### [Task prompt]
All of the data must be returned exactly as given.

### [Source data]
■ ■ ■ ■ ■

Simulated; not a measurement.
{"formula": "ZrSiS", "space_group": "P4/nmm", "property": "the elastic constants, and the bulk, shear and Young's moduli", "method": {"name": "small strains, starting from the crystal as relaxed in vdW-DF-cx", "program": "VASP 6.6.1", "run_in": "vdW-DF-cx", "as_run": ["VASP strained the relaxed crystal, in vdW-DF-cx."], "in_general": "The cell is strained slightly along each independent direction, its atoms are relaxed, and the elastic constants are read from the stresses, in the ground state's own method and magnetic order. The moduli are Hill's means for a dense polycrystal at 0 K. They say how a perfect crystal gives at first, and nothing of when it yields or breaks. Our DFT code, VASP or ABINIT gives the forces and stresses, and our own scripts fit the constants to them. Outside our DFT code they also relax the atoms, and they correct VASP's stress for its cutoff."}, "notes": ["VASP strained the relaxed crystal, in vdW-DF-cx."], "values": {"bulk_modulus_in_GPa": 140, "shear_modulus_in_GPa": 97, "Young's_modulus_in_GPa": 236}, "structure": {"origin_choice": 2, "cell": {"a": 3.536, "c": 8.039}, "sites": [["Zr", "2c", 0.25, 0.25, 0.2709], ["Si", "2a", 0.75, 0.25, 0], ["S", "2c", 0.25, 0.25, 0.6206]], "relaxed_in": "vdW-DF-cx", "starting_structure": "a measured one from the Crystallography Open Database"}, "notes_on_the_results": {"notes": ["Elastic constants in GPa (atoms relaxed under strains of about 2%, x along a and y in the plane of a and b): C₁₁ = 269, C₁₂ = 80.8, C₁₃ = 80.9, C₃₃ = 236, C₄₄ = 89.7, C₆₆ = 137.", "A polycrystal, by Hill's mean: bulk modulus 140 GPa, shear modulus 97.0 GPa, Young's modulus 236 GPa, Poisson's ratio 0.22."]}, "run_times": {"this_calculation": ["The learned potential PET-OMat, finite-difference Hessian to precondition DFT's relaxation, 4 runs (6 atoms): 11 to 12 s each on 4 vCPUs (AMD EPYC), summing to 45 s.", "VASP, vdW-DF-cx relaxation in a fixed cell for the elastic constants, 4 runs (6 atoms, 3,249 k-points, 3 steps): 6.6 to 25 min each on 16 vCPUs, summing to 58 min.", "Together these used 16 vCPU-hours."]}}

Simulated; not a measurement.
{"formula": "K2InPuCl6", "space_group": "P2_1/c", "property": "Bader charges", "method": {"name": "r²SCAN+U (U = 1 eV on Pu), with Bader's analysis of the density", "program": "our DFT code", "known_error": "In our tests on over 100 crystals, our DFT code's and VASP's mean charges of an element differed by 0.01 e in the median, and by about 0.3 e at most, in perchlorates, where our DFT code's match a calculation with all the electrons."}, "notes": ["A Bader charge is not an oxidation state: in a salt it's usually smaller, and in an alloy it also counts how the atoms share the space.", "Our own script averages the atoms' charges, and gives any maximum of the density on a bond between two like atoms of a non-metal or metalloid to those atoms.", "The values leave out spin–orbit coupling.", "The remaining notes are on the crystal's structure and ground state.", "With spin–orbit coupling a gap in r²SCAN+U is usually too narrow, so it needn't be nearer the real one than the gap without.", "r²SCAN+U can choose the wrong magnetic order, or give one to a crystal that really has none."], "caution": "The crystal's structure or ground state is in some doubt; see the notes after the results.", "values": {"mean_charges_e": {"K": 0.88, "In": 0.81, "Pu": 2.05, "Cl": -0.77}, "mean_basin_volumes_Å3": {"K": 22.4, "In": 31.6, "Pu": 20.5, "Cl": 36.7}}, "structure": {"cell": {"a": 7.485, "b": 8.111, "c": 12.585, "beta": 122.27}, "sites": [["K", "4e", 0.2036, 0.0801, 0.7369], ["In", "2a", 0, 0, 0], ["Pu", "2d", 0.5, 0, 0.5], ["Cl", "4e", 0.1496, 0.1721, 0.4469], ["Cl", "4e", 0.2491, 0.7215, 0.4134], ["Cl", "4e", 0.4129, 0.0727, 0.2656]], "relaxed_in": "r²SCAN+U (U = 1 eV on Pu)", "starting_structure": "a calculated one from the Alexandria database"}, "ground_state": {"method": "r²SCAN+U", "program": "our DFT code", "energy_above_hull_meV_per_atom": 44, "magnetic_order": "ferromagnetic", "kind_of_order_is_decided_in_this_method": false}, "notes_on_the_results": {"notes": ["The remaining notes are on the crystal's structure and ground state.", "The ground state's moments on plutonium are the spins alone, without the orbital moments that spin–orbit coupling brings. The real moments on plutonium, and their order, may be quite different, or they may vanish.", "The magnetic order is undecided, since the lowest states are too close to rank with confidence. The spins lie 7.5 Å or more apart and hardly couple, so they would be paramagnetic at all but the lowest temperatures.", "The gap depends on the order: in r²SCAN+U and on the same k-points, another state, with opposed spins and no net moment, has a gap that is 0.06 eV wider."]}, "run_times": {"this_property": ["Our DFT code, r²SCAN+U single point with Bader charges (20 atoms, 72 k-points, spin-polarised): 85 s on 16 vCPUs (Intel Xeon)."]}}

■ ■ ■ ■ ■

### [Your response]
Simulated; not a measurement.
{"formula": "ZrSiS", "space_group": "P4/nmm", "property": "the elastic constants, and the bulk, shear and Young's moduli", "method": {"name": "small strains, starting from the crystal as relaxed in vdW-DF-cx", "program": "VASP 6.6.1", "run_in": "vdW-DF-cx", "as_run": ["VASP strained the relaxed crystal, in vdW-DF-cx."], "in_general": "The cell is strained slightly along each independent direction, its atoms are relaxed, and the elastic constants are read from the stresses, in the ground state's own method and magnetic order. The moduli are Hill's means for a dense polycrystal at 0 K. They say how a perfect crystal gives at first, and nothing of when it yields or breaks. Our DFT code, VASP or ABINIT gives the forces and stresses, and our own scripts fit the constants to them. Outside our DFT code they also relax the atoms, and they correct VASP's stress for its cutoff."}, "notes": ["VASP strained the relaxed crystal, in vdW-DF-cx."], "values": {"bulk_modulus_in_GPa": 140, "shear_modulus_in_GPa": 97, "Young's_modulus_in_GPa": 236}, "structure": {"origin_choice": 2, "cell": {"a": 3.536, "c": 8.039}, "sites": [["Zr", "2c", 0.25, 0.25, 0.2709], ["Si", "2a", 0.75, 0.25, 0], ["S", "2c", 0.25, 0.25, 0.6206]], "relaxed_in": "vdW-DF-cx", "starting_structure": "a measured one from the Crystallography Open Database"}, "notes_on_the_results": {"notes": ["Elastic constants in GPa (atoms relaxed under strains of about 2%, x along a and y in the plane of a and b): C₁₁ = 269, C₁₂ = 80.8, C₁₃ = 80.9, C₃₃ = 236, C₄₄ = 89.7, C₆₆ = 137.", "A polycrystal, by Hill's mean: bulk modulus 140 GPa, shear modulus 97.0 GPa, Young's modulus 236 GPa, Poisson's ratio 0.22."]}, "run_times": {"this_calculation": ["The learned potential PET-OMat, finite-difference Hessian to precondition DFT's relaxation, 4 runs (6 atoms): 11 to 12 s each on 4 vCPUs (AMD EPYC), summing to 45 s.", "VASP, vdW-DF-cx relaxation in a fixed cell for the elastic constants, 4 runs (6 atoms, 3,249 k-points, 3 steps): 6.6 to 25 min each on 16 vCPUs, summing to 58 min.", "Together these used 16 vCPU-hours."]}}

Simulated; not a measurement.
{"formula": "K2InPuCl6", "space_group": "P2_1/c", "property": "Bader charges", "method": {"name": "r²SCAN+U (U = 1 eV on Pu), with Bader's analysis of the density", "program": "our DFT code", "known_error": "In our tests on over 100 crystals, our DFT code's and VASP's mean charges of an element differed by 0.01 e in the median, and by about 0.3 e at most, in perchlorates, where our DFT code's match a calculation with all the electrons."}, "notes": ["A Bader charge is not an oxidation state: in a salt it's usually smaller, and in an alloy it also counts how the atoms share the space.", "Our own script averages the atoms' charges, and gives any maximum of the density on a bond between two like atoms of a non-metal or metalloid to those atoms.", "The values leave out spin–orbit coupling.", "The remaining notes are on the crystal's structure and ground state.", "With spin–orbit coupling a gap in r²SCAN+U is usually too narrow, so it needn't be nearer the real one than the gap without.", "r²SCAN+U can choose the wrong magnetic order, or give one to a crystal that really has none."], "caution": "The crystal's structure or ground state is in some doubt; see the notes after the results.", "values": {"mean_charges_e": {"K": 0.88, "In": 0.81, "Pu": 2.05, "Cl": -0.77}, "mean_basin_volumes_Å3": {"K": 22.4, "In": 31.6, "Pu": 20.5, "Cl": 36.7}}, "structure": {"cell": {"a": 7.485, "b": 8.111, "c": 12.585, "beta": 122.27}, "sites": [["K", "4e", 0.2036, 0.0801, 0.7369], ["In", "2a", 0, 0, 0], ["Pu", "2d", 0.5, 0, 0.5], ["Cl", "4e", 0.1496, 0.1721, 0.4469], ["Cl", "4e", 0.2491, 0.7215, 0.4134], ["Cl", "4e", 0.4129, 0.0727, 0.2656]], "relaxed_in": "r²SCAN+U (U = 1 eV on Pu)", "starting_structure": "a calculated one from the Alexandria database"}, "ground_state": {"method": "r²SCAN+U", "program": "our DFT code", "energy_above_hull_meV_per_atom": 44, "magnetic_order": "ferromagnetic", "kind_of_order_is_decided_in_this_method": false}, "notes_on_the_results": {"notes": ["The remaining notes are on the crystal's structure and ground state.", "The ground state's moments on plutonium are the spins alone, without the orbital moments that spin–orbit coupling brings. The real moments on plutonium, and their order, may be quite different, or they may vanish.", "The magnetic order is undecided, since the lowest states are too close to rank with confidence. The spins lie 7.5 Å or more apart and hardly couple, so they would be paramagnetic at all but the lowest temperatures.", "The gap depends on the order: in r²SCAN+U and on the same k-points, another state, with opposed spins and no net moment, has a gap that is 0.06 eV wider."]}, "run_times": {"this_property": ["Our DFT code, r²SCAN+U single point with Bader charges (20 atoms, 72 k-points, spin-polarised): 85 s on 16 vCPUs (Intel Xeon)."]}}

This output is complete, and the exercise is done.